Balancing Between Organisational Purpose and Individual Purpose

  • Keep the Mission Moving. Values and attitudes change, and it is essential that leaders and managers keep a constant check through surveys and workshops. Employees must be part of this discussion; values cannot be forced upon them. Dialogue is vital if values are to be shared and transferred.
  • Feedback. Internal communications are the key. Workers, especially younger employees, want feedback but Mathias Friedrichs, MD of Kestria Germany, said new and quicker ways of feeding back needed to be developed to meet the expectations.

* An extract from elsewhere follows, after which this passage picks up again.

10.504], [-1.262, 3.657, 10.535], [2.507, 5.792, 10.531], [-2.502, 5.82, 10.532], [2.515, 1.457, 10.539], [1.245, 3.629, 10.542], [5.023, 1.45, 10.553], [-0.023, 1.456, 10.553], [3.786, 3.637, 10.565], [0.147, 5.741, 11.835], [-1.256, 3.799, 11.882], [2.434, 5.699, 11.888], [1.14, 3.622, 11.89], [4.953, 1.401, 11.925], [3.875, 3.676, 11.945], [2.497, 1.475, 11.949], [-2.442, 5.823, 11.952], [-0.032, 1.474, 11.98], [6.081, 2.402, 12.933], [2.476, 3.092, 12.938], [3.667, 6.381, 12.949], [-0.938, 6.492, 12.972], [2.314, 2.788, 15.338], [5.94, 2.452, 15.347], [3.46, 0.182, 15.32], [-0.027, 0.06, 15.35], [1.652, 5.161, 15.75], [-2.01, 4.876, 15.813], [4.06, 1.923, 17.163], [0.394, 1.967, 17.051], [0.271, 5.895, 18.054], [-3.431, 5.928, 18.061], [-1.559, 3.446, 18.1], [2.195, 3.557, 18.115], [5.952, 0.8, 19.137], [2.19, 0.909, 19.156], [4.074, 4.2, 19.968], [0.213, 4.139, 19.984], [3.99, 0.158, 20.985], [0.327, 0.229, 20.968], [-1.718, 2.608, 20.971], [2.161, 2.74, 21.0], [2.123, 5.22, 22.122], [-1.52, 5.224, 22.26]]}, "structure_relaxed_in_r2scan": {"lattice_angstrom": [[7.553, 0.0, 0.0], [-3.777, 6.541, 0.0], [-2.859, 0.493, 38.938]], "species": ["Ga", "Au", "Au", "Au", "Au", "Ga", "Ga", "Ga", "Ga", "Ga", "O", "O", "O", "O", "O", "O", "O", "O", "O", "C", "C", "C", "C", "C", "C", "C", "C", "C", "C", "C", "C", "C", "C", "C", "C", "C", "C", "C", "C", "C", "C", "C", "C", "C", "C", "C", "C", "C", "C", "C", "C", "C", "C", "C", "C", "C", "C", "C", "C", "C", "C", "C", "C", "C", "C", "C", "C", "C", "C", "C", "C", "C", "C", "C", "C", "C", "C", "C", "C", "C", "C", "C", "C", "C", "C", "C", "C", "C", "C", "C", "C", "C", "C", "C", "C", "C", "C", "C", "C", "C", "C", "C", "C", "C", "C", "C", "C", "C", "C", "C", "C", "C", "C", "C", "C", "C", "C", "C", "C", "C", "C", "C", "C", "C", "C", "C", "C", "C", "C", "C", "C", "C", "C", "C", "C", "C", "C", "C", "C", "C", "C", "C", "C", "C", "C", "C", "C", "C", "C", "C", "C", "C", "C", "C", "C", "C", "C", "C", "C", "C", "C", "C", "C", "C", "C", "C", "C", "C", "C", "C", "C", "C", "C", "C", "C", "C", "C", "C", "C", "C", "C", "C", "C", "C", "C", "C", "C", "C", "C", "C", "C", "C", "C", "C", "C", "C", "C", "C", "C", "C", "C", "C", "C", "C", "C", "C", "C", "C", "C", "C", "C", "C", "C", "C", "C", "C", "C", "O", "O", "O", "O", "O", "O", "O", "O", "O", "Ga", "Ga", "Ga", "Ga", "Au", "Au", "Au", "Au", "Ga", "Ga", "Ga", "Ga", "Au", "Au", "Au", "Au", "Ga", "Ga", "Ga", "Ga", "Au", "Au", "Au", "Au", "Ga", "Ga"], "cartesian_positions_angstrom": [[3.871, 1.142, -15.627], [6.161, 2.245, -15.19], [-4.007, 6.106, -15.254], [1.574, 2.208, -15.166], [-0.678, 5.243, -15.098], [-0.044, 1.348, -13.13], [3.675, 5.16, -13.045], [-1.284, 3.68, -13.089], [2.541, 2.626, -12.991], [0.077, 6.086, -12.933], [2.456, 4.292, -11.983], [4.996, 4.377, -11.965], [0.023, 4.401, -11.95], [3.888, 2.106, -11.947], [-1.274, 2.185, -11.945], [2.441, 0.063, -11.929], [5.215, 0.024, -11.917], [1.173, 2.18, -11.894], [-3.755, 6.543, -11.879], [3.78, 2.171, -10.572], [2.511, 0.018, -10.556], [5.054, 0.005, -10.553], [-0.006, 4.372, -10.544], [2.505, 4.344, -10.554], [-2.526, 4.367, -10.545], [-1.26, 2.186, -10.54], [1.233, 2.176, -10.507], [7.552, 0.007, -10.497], [2.515, 2.898, -10.032], [5.033, 2.908, -10.035], [3.783, 0.726, -10.03], [-1.263, 5.094, -10.033], [3.769, 5.081, -10.028], [1.259, 5.086, -10.03], [-0.009, 2.915, -10.011], [1.258, 0.726, -9.994], [6.294, 0.732, -10.004], [5.039, 2.911, -8.488], [3.774, 5.082, -8.482], [3.778, 0.726, -8.487], [2.515, 2.907, -8.483], [-1.264, 5.091, -8.486], [1.261, 0.729, -8.469], [6.294, 0.734, -8.472], [-0.004, 2.912, -8.475], [1.262, 5.088, -8.485], [0.0, 5.813, -7.972], [-1.258, 3.638, -7.965], [3.777, 3.631, -7.971], [1.256, 3.637, -7.966], [2.52, 5.815, -7.967], [5.034, 1.458, -7.965], [2.52, 1.454, -7.965], [-2.52, 5.816, -7.963], [0.002, 1.456, -7.958], [-1.26, 3.637, -6.425], [1.26, 3.633, -6.425], [-0.001, 5.817, -6.427], [3.777, 3.634, -6.427], [2.52, 1.455, -6.425], [2.518, 5.813, -6.426], [5.034, 1.455, -6.423], [-0.0, 1.458, -6.422], [-2.519, 5.813, -6.421], [-1.26, 2.183, -5.91], [1.26, 2.181, -5.91], [2.517, 0.002, -5.909], [3.776, 2.182, -5.909], [0.001, 4.362, -5.915], [1.26, 6.541, -5.912], [-0.002, 0.003, -5.909], [2.518, 4.359, -5.913], [5.035, 4.36, -5.908], [-1.259, 2.178, -4.369], [1.259, 2.179, -4.37], [1.257, 6.541, -4.37], [3.776, 2.181, -4.368], [-1.259, 6.542, -4.366], [0.001, 4.363, -4.373], [7.554, -0.001, -4.367], [2.518, 4.358, -4.371], [-2.521, 4.36, -4.366], [5.036, 2.906, -3.854], [3.773, 5.088, -3.853], [6.293, 0.724, -3.855], [-0.001, 2.909, -3.856], [-1.26, 5.087, -3.856], [1.258, 0.727, -3.853], [2.516, 2.906, -3.854], [1.26, 5.087, -3.856], [3.777, 0.728, -3.854], [5.036, 2.907, -2.313], [3.777, 5.088, -2.313], [6.294, 0.727, -2.313], [0.0, 2.907, -2.313], [-1.259, 5.088, -2.313], [1.259, 0.727, -2.313], [2.518, 2.907, -2.313], [1.259, 5.088, -2.313], [3.777, 0.727, -2.313], [-1.259, 3.634, -1.799], [-2.518, 5.814, -1.799], [0.0, 1.454, -1.799], [1.259, 3.634, -1.799], [0.0, 5.814, -1.799], [2.518, 1.454, -1.799], [3.777, 3.634, -1.799], [2.518, 5.814, -1.799], [5.036, 1.454, -1.799], [-1.259, 3.634, -0.257], [-2.518, 5.814, -0.257], [0.0, 1.454, -0.257], [1.259, 3.634, -0.257], [0.0, 5.814, -0.257], [2.518, 1.454, -0.257], [3.777, 3.634, -0.257], [2.518, 5.814, -0.257], [5.036, 1.454, -0.257], [0.0, 4.361, 0.257], [-1.259, 6.541, 0.257], [1.259, 2.18, 0.257], [2.518, 4.361, 0.257], [1.259, 6.541, 0.257], [3.777, 2.18, 0.257], [5.036, 4.361, 0.257], [0.0, 0.0, 0.257], [-1.259, 2.18, 0.257], [0.0, 4.361, 1.799], [-1.259, 6.541, 1.799], [1.259, 2.18, 1.799], [2.518, 4.361, 1.799], [1.259, 6.541, 1.799], [3.777, 2.18, 1.799], [5.036, 4.361, 1.799], [0.0, 0.0, 1.799], [-1.259, 2.18, 1.799], [1.259, 5.088, 2.313], [3.777, 0.727, 2.313], [2.518, 2.907, 2.313], [3.777, 5.088, 2.313], [6.294, 0.727, 2.313], [5.036, 2.907, 2.313], [-1.259, 5.088, 2.313], [1.259, 0.727, 2.313], [0.0, 2.907, 2.313], [1.259, 5.09, 3.856], [3.777, 0.726, 3.853], [2.516, 2.907, 3.855], [3.777, 5.089, 3.855], [6.293, 0.728, 3.856], [5.032, 2.909, 3.853], [-1.26, 5.091, 3.855], [1.257, 0.729, 3.855], [-0.001, 2.908, 3.856], [-1.262, 3.636, 4.367], [3.775, 3.635, 4.368], [-2.519, 5.817, 4.369], [5.033, 1.456, 4.368], [-0.001, 5.816, 4.371], [2.519, 5.816, 4.369], [2.518, 1.453, 4.368], [-0.001, 1.455, 4.374], [1.258, 3.636, 4.372], [-1.26, 3.632, 5.908], [-2.517, 5.815, 5.91], [3.778, 3.633, 5.908], [5.037, 1.453, 5.909], [2.522, 5.813, 5.911], [-0.002, 5.813, 5.912], [2.516, 1.452, 5.908], [1.26, 3.63, 5.914], [0.002, 1.453, 5.917], [1.26, 6.54, 6.423], [-0.001, 4.357, 6.423], [-1.261, 6.544, 6.426], [3.779, 6.54, 6.429], [5.035, 4.361, 6.422], [3.776, 2.179, 6.42], [2.522, 4.358, 6.425], [1.262, 2.178, 6.43], [6.294, 2.179, 6.427], [1.261, 6.541, 7.962], [-0.001, 4.356, 7.96], [-1.262, 6.542, 7.965], [5.033, 4.359, 7.962], [2.522, 4.357, 7.965], [3.777, 2.18, 7.961], [0.001, 0.002, 7.973], [6.291, 2.175, 7.967], [1.258, 2.177, 7.972], [1.262, 5.082, 8.468], [-1.259, 5.089, 8.473], [-0.003, 2.899, 8.479], [3.777, 0.727, 8.482], [5.036, 2.902, 8.489], [3.783, 5.088, 8.492], [2.523, 2.903, 8.49], [6.294, 0.724, 8.492], [1.259, 0.728, 8.493], [1.265, 5.079, 9.978], [-1.259, 5.096, 9.996], [-0.008, 2.903, 10.012], [3.778, 0.732, 10.016], [5.032, 2.912, 10.028], [6.289, 0.727, 10.034], [3.787, 5.088, 10.038], [2.525, 2.906, 10.034], [1.256, 0.734, 10.045], [0.033, 5.798, 10.526], [-1.246, 3.656, 10.551], [2.512, 5.793, 10.552], [-2.496, 5.82, 10.56], [2.526, 1.451, 10.555], [1.256, 3.625, 10.55], [5.034, 1.444, 10.584], [-0.012, 1.455, 10.574], [3.789, 3.635, 10.592], [0.124, 5.729, 11.851], [-1.24, 3.78, 11.89], [2.43, 5.71, 11.901], [1.149, 3.646, 11.887], [4.958, 1.389, 11.949], [3.864, 3.668, 11.966], [2.512, 1.474, 11.958], [-2.453, 5.818, 11.976], [-0.029, 1.481, 11.992], [6.079, 2.404, 12.988], [2.464, 3.086, 12.982], [3.661, 6.383, 12.985], [-0.951, 6.49, 13.019], [1.921, 2.58, 15.278], [6.098, 2.566, 15.408], [3.437, 0.018, 15.372], [-0.075, 0.091, 15.373], [1.682, 5.064, 15.648], [-2.195, 4.862, 15.943], [3.911, 1.984, 16.951], [0.339, 1.885, 17.239], [0.39, 6.088, 18.099], [-3.45, 5.896, 18.156], [-1.705, 3.272, 18.236], [2.143, 3.629, 18.026], [6.051, 0.829, 19.392], [2.174, 0.887, 19.229], [3.979, 4.085, 20.026], [0.337, 4.176, 19.935], [4.0, 0.214, 21.025], [0.425, 0.079, 21.128], [-1.571, 2.814, 21.102], [2.124, 2.66, 21.155], [2.184, 5.07, 22.146], [-1.264, 5.069, 22.583]]}}], "notes_on_the_results": {"notes": ["the search could add or remove atoms at the chemical potentials given, as if from a reservoir, and the interface energy includes what that gained; had the two crystals been their only source, with pure elements left over, the same cells would give −3.22 J/m², or less if those elements reacted in turn"]}, "run_times": ["structure search with the learned potential PET-MAD, 2 runs (252 atoms): 1,445 to 1,931 s each on 16 vCPUs (AMD EPYC).", "r²SCAN relaxation in our DFT code, 2 runs (252 atoms): 529 to 649 s each on 16 vCPUs (AMD EPYC, Intel Xeon).", "r²SCAN single point in our DFT code, 2 runs (252 atoms): 978 to 1,321 s each on 16 vCPUs (Intel Xeon)."]}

  • Changing Mind-Sets. The appeal to staff cannot be based purely on financial performance – there has to be evidence of what some refer to as ‘the noble cause’ in the mission statement if it is to inspire employees. Again, Patrick Gutmann observed there has to be clarity about why the leadership is invoking change and this has to be backed by fact and emotional appeal, suggesting staff have to feel the need for the change. Not all will join, some will need persuasion. As well as flexibility, subtlety and adaptability, leaders need diplomacy to carefully manage staff and clients.
  • The Leaders’ Check-List. Finally, Marco Alemagna of Kestria Italy, presented a ‘checklist’ of traits vital for future leaders: flexibility, adaptability, humility (give credit to the team and protect them), modesty, be a listener (“don’t tell’ – listen”), curiosity, energy, cultural awareness, challenge yourself and others – and ‘be able to put yourself in someone else’s shoes.